▶ The problem
Read the data below line by line and copy each one with "trigonal" in it.

[Opening Records for processing section]

First-principles data

rev-vdW-DF2 run on GeGa4Te7 [P-3m1, trigonal] finished: cell parameter a = 4.122 Å, cell length c = 21.73 Å, volumetric mass density = 6.466 g cm⁻³, ⟨d_NN⟩ = 2.828 Å, minimum first-shell distance around Ga = 2.762 Å, first-shell Ga bond distance (max.) = 3.046 Å
r²SCAN run on NaLaHfSnO6 [I-4, tetragonal], +0.8% uniaxial strain along [110] finished: cell parameter a = 5.662 Å, cell length c = 8.167 Å, volumetric mass density = 7.042 g cm⁻³, ⟨d_NN⟩ = 2.148 Å, minimum first-shell distance around La = 2.468 Å, first-shell La bond distance (max.) = 2.469 Å
GGA-PBEsol run on SnGe9Si2 [P3m1, trigonal], -1.2% biaxial strain in the (0001) plane finished: cell parameter a = 3.972 Å, cell length c = 20.05 Å, volumetric mass density = 5.021 g cm⁻³, ⟨d_NN⟩ = 2.440 Å, minimum first-shell distance around Ge = 2.416 Å, first-shell Ge bond distance (max.) = 2.637 Å
r²SCAN run on WMo2GeSi5 [Cm, monoclinic] finished: cell parameter a = 12.06 Å, b lattice parameter = 4.565 Å, cell length c = 4.550 Å, volumetric mass density = 7.946 g cm⁻³, ⟨d_NN⟩ = 2.588 Å, ∠(a, c) of the conventional cell = 100.7 °
GGA-PBE run on Ni4Ti2V2Ge7 [I4/mmm, tetragonal] finished: cell parameter a = 12.87 Å, cell length c = 5.054 Å
GGA-PBEsol run on Cs2Pb2Cl3Br3 [Pmm2] finished: cell parameter a = 5.744 Å, b lattice parameter = 8.089 Å, cell length c = 8.191 Å, volumetric mass density = 4.478 g cm⁻³, ⟨d_NN⟩ = 3.026 Å
PBE+D3(BJ) run on W3MoTe8 [Pm] finished: cell parameter a = 6.278 Å, b lattice parameter = 3.488 Å, cell length c = 13.49 Å, volumetric mass density = 9.379 g cm⁻³, ⟨d_NN⟩ = 2.743 Å, ∠(a, c) of the conventional cell = 91.90 °
GGA-PBEsol run on IrCo2 [P-3m1, trigonal] (remark: not the ground state) finished: cell parameter a = 2.596 Å, cell length c = 6.134 Å, volumetric mass density = 14.38 g cm⁻³, ⟨d_NN⟩ = 2.474 Å, minimum first-shell distance around Ir = 2.596 Å, first-shell Ir bond distance (max.) = 2.597 Å
GGA-PBE run on Ge3Si3N8 [Pm, monoclinic], +1.5% uniaxial strain along [100] finished: cell parameter a = 7.984 Å, b lattice parameter = 3.009 Å, cell length c = 7.886 Å, volumetric mass density = 4.202 g cm⁻³, ⟨d_NN⟩ = 1.774 Å, minimum first-shell distance around Si = 1.735 Å
GGA-PBEsol run on Fe3O4 [F-43m, cubic] finished: cell parameter a = 8.321 Å, volumetric mass density = 5.338 g cm⁻³, ⟨d_NN⟩ = 1.924 Å [lab value: a = 8.394 Å (diffraction); Fe3O4 (magnetite, Fd-3m): density 5.17 g/cm³ (specific gravity)]
GGA-PBE run on Co3Ag2Cu [P3m1, trigonal], -0.8% biaxial strain in the (0001) plane finished: cell parameter a = 2.651 Å, cell length c = 26.38 Å, volumetric mass density = 9.435 g cm⁻³, ⟨d_NN⟩ = 2.547 Å, minimum first-shell distance around Ag = 2.651 Å, first-shell Ag bond distance (max.) = 2.804 Å
GGA-PBE run on Hf3CoNiSi3 [Amm2, orthorhombic], +0.8% biaxial strain in the (001) plane finished: cell parameter a = 12.94 Å, b lattice parameter = 3.860 Å, cell length c = 9.845 Å, volumetric mass density = 9.958 g cm⁻³, ⟨d_NN⟩ = 2.462 Å, minimum first-shell distance around Hf = 2.697 Å
GGA-PBE run on In2GaAsSb2 [Imm2, orthorhombic], +2.25% uniaxial strain along [010] finished: cell parameter a = 4.481 Å, b lattice parameter = 13.80 Å, cell length c = 6.261 Å, volumetric mass density = 5.300 g cm⁻³, ⟨d_NN⟩ = 2.670 Å, minimum first-shell distance around Sb = 2.707 Å
PBE+U run on TlMn7O12 [Im-3, cubic] finished: cell parameter a = 7.548 Å
GGA-PBEsol run on FeB-type TiSi, +1.5% biaxial strain in the (010) plane finished: cell parameter a = 6.549 Å, b lattice parameter = 3.585 Å, cell length c = 5.039 Å, volumetric mass density = 4.265 g cm⁻³, ⟨d_NN⟩ = 2.479 Å, minimum first-shell distance around Ti = 2.565 Å [lab value: TiSi (Pnma): a = 6.55, b = 3.64, c = 4.99 Å (published cell of synthetic TiSi, on the paper's own axes); unstrained TiSi (orthorhombic, Pnma): density 4.24 g/cm³]
rev-vdW-DF2 run on Mo2S2SeTe [P3m1, trigonal], -1% biaxial strain in the (0001) plane finished: cell parameter a = 3.261 Å, cell length c = 13.06 Å, volumetric mass density = 6.386 g cm⁻³, ⟨d_NN⟩ = 2.488 Å, minimum first-shell distance around Se = 2.536 Å, first-shell Se bond distance (max.) = 2.536 Å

[Closing Records for processing section]

▶ Written reply
rev-vdW-DF2 run on GeGa4Te7 [P-3m1, trigonal] finished: cell parameter a = 4.122 Å, cell length c = 21.73 Å, volumetric mass density = 6.466 g cm⁻³, ⟨d_NN⟩ = 2.828 Å, minimum first-shell distance around Ga = 2.762 Å, first-shell Ga bond distance (max.) = 3.046 Å
GGA-PBEsol run on SnGe9Si2 [P3m1, trigonal], -1.2% biaxial strain in the (0001) plane finished: cell parameter a = 3.972 Å, cell length c = 20.05 Å, volumetric mass density = 5.021 g cm⁻³, ⟨d_NN⟩ = 2.440 Å, minimum first-shell distance around Ge = 2.416 Å, first-shell Ge bond distance (max.) = 2.637 Å
GGA-PBEsol run on IrCo2 [P-3m1, trigonal] (remark: not the ground state) finished: cell parameter a = 2.596 Å, cell length c = 6.134 Å, volumetric mass density = 14.38 g cm⁻³, ⟨d_NN⟩ = 2.474 Å, minimum first-shell distance around Ir = 2.596 Å, first-shell Ir bond distance (max.) = 2.597 Å
GGA-PBE run on Co3Ag2Cu [P3m1, trigonal], -0.8% biaxial strain in the (0001) plane finished: cell parameter a = 2.651 Å, cell length c = 26.38 Å, volumetric mass density = 9.435 g cm⁻³, ⟨d_NN⟩ = 2.547 Å, minimum first-shell distance around Ag = 2.651 Å, first-shell Ag bond distance (max.) = 2.804 Å
rev-vdW-DF2 run on Mo2S2SeTe [P3m1, trigonal], -1% biaxial strain in the (0001) plane finished: cell parameter a = 3.261 Å, cell length c = 13.06 Å, volumetric mass density = 6.386 g cm⁻³, ⟨d_NN⟩ = 2.488 Å, minimum first-shell distance around Se = 2.536 Å, first-shell Se bond distance (max.) = 2.536 Å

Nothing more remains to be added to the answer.